> **Work request**: Please report every line in the material below where the word "doubtful" is found.

> **Available records**:

Calculations on SiBrCl* dissociation to SiBr* and Cl* on C54-phase TiSi2(131) with mixed Si/Ti termination (indexed with a < b < c) with rev-vdW-DF2 yield a Cl-Si bond length in the transition state (breaking bond) of 2.52 angstrom, a magnitude of the imaginary vibrational wavenumber at the saddle point, slab kept rigid of 37 cm^-1, a q_Bader(ads) at the TS of -0.84 e and a zero-point energy correction to the forward activation energy of 0.00 eV.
{"compound": "GaSiSbSe", "space_group": "R3m", "method": "r2SCAN+rVV10", "calculated offset of the lowest direct gap above the band gap Eg in a free-standing single layer [eV]": 0.09, "ionisation energy of a free-standing layer [eV]": 5.19, "vacuum potential step across an isolated monolayer [eV]": 0.08, "calculated bandgap difference ΔEg (isolated layer minus bulk crystal) [eV]": 0.62, "net sheet magnetisation of a free-standing layer [μB per nm²]": 0}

Within DFT-r2SCAN, reidite-type HfSiO4 is found to have a net magnetic moment μ of 0.0 μB/atom.
Within a calculation of effective masses (r²SCAN on HSE06+D3's structure, without spin-orbit coupling), AlGeSe (space group R-3m) is found to have a ⟨mh*⟩ of 0.41 m0, an electron density-of-states effective mass of 1.69 m0, a lightest principal electron mass of 0.48 m0, a m*e along the heaviest axis of 0.64 m0, an interband spacing to the next-higher band at the electron band edge of 0.37 eV and a m*_DOS,h of 1.63 m0.
B2 LuZn (space group Pm-3m) was studied in DFT-r2SCAN, where its ΔHf equals -0.4 eV per atom.
Within DFT-r2SCAN, NaBeH3 (space group Pm-3m) is found to have a net magnetic moment μ of 0.0 μB/atom.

Computed values

| Formula | Space group | Case | Functional | Remark | Vacuum work function [eV] |
|---|---|---|---|---|---|
| BiLi | P4/mmm | (110) surface plane, 7.1 Å thick | DFT-LDA | doubtful | 4.36 |
| Hf | - | slab cut parallel to the (101̄0) plane, ~11 Å thick, outermost Hf replaced by Sc | r2SCAN+rVV10 | - | 3.43 |
| PtNiGeSi | P21/m | (010) surface, 3.5 Å film | DFT-LDA | - | 4.77 |
| NaTh3 | Pm-3m | (111) surface, 14.3 Å film | r2SCAN+SOC | - | 3.48 |
| MoTa | Cmmm | (100) surface plane, 11.2 Å thick | DFT (PBE) | - | 3.90 |
| ZnSiN2 | R-3m | (11-20) surface, 4.2 Å film | RPBE | - | 4.04 |
| ordered Hf₀.₅Zr₀.₅Au₂ | C2/m | (100) surface plane, 4.4 Å thick | DFT (PBEsol) | - | 5.06 |
| FePdSi4 | R-3m | (11-20) surface, 3.8 Å film | DFT-LDA | - | 5.00 |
Task: estimate the DFT (r2SCAN) result for AlO₂H (P6₃/mmc, #194).
Answer: volume 7.6 Å³/atom
In the lab, AlO2H (Pnma) shows a volume of 7.38 Å³/atom (diffraction).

[HSE06+BSE] elemental nitrogen (space group Immm, orthorhombic), at 3 GPa: binding energy of the lowest direct exciton = 4.835 eV, energy of the lowest bright exciton = 7.338 eV, refractive index at 589 nm with excitons = 1.544; vs experiment: N2 (solid) at ambient pressure: refractive index 1.22 (at 488 nm, 60 K)
[HSE06+BSE] KSr2O6I (space group R-3): binding energy of the lowest direct exciton = 1.775 eV, refractive index at 589 nm with excitons = 1.879
[HSE06+BSE] Zr2SrBaO6 (space group Imm2, orthorhombic): binding energy of the lowest direct exciton = 0.513 eV, refractive index at 589 nm with excitons = 2.213
[G0W0+BSE] ordered Sc0.5Al0.5N (space group P3m1, trigonal), at 7.5 GPa: binding energy of the lowest direct exciton = 0.396 eV, energy of the lowest bright exciton = 4.595 eV, refractive index at 589 nm with excitons = 2.343
[HSE06+BSE] TlSrO6I (space group P312, trigonal): binding energy of the lowest direct exciton = 0.751 eV
[G0W0+BSE] SiZr2TiO8 (space group Cmm2, orthorhombic): binding energy of the lowest direct exciton = 0.802 eV, refractive index at 589 nm with excitons = 2.179
[HSE06+BSE] CuLaO2 (space group P63/mmc, hexagonal), (0001) in-plane biaxial strain of -0.5% (remark: doubtful): binding energy of the lowest direct exciton = 0.766 eV, energy of the lowest bright exciton = 3.386 eV, refractive index at 589 nm with excitons = 2.293
[HSE06+BSE] ordered K1.5Na0.5S (space group P-4m2, tetragonal): binding energy of the lowest direct exciton = 0.684 eV, energy of the lowest bright exciton = 2.653 eV, refractive index at 589 nm with excitons = 2.253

> **Solution to this task**:
| BiLi | P4/mmm | (110) surface plane, 7.1 Å thick | DFT-LDA | doubtful | 4.36 |
[HSE06+BSE] CuLaO2 (space group P63/mmc, hexagonal), (0001) in-plane biaxial strain of -0.5% (remark: doubtful): binding energy of the lowest direct exciton = 0.766 eV, energy of the lowest bright exciton = 3.386 eV, refractive index at 589 nm with excitons = 2.293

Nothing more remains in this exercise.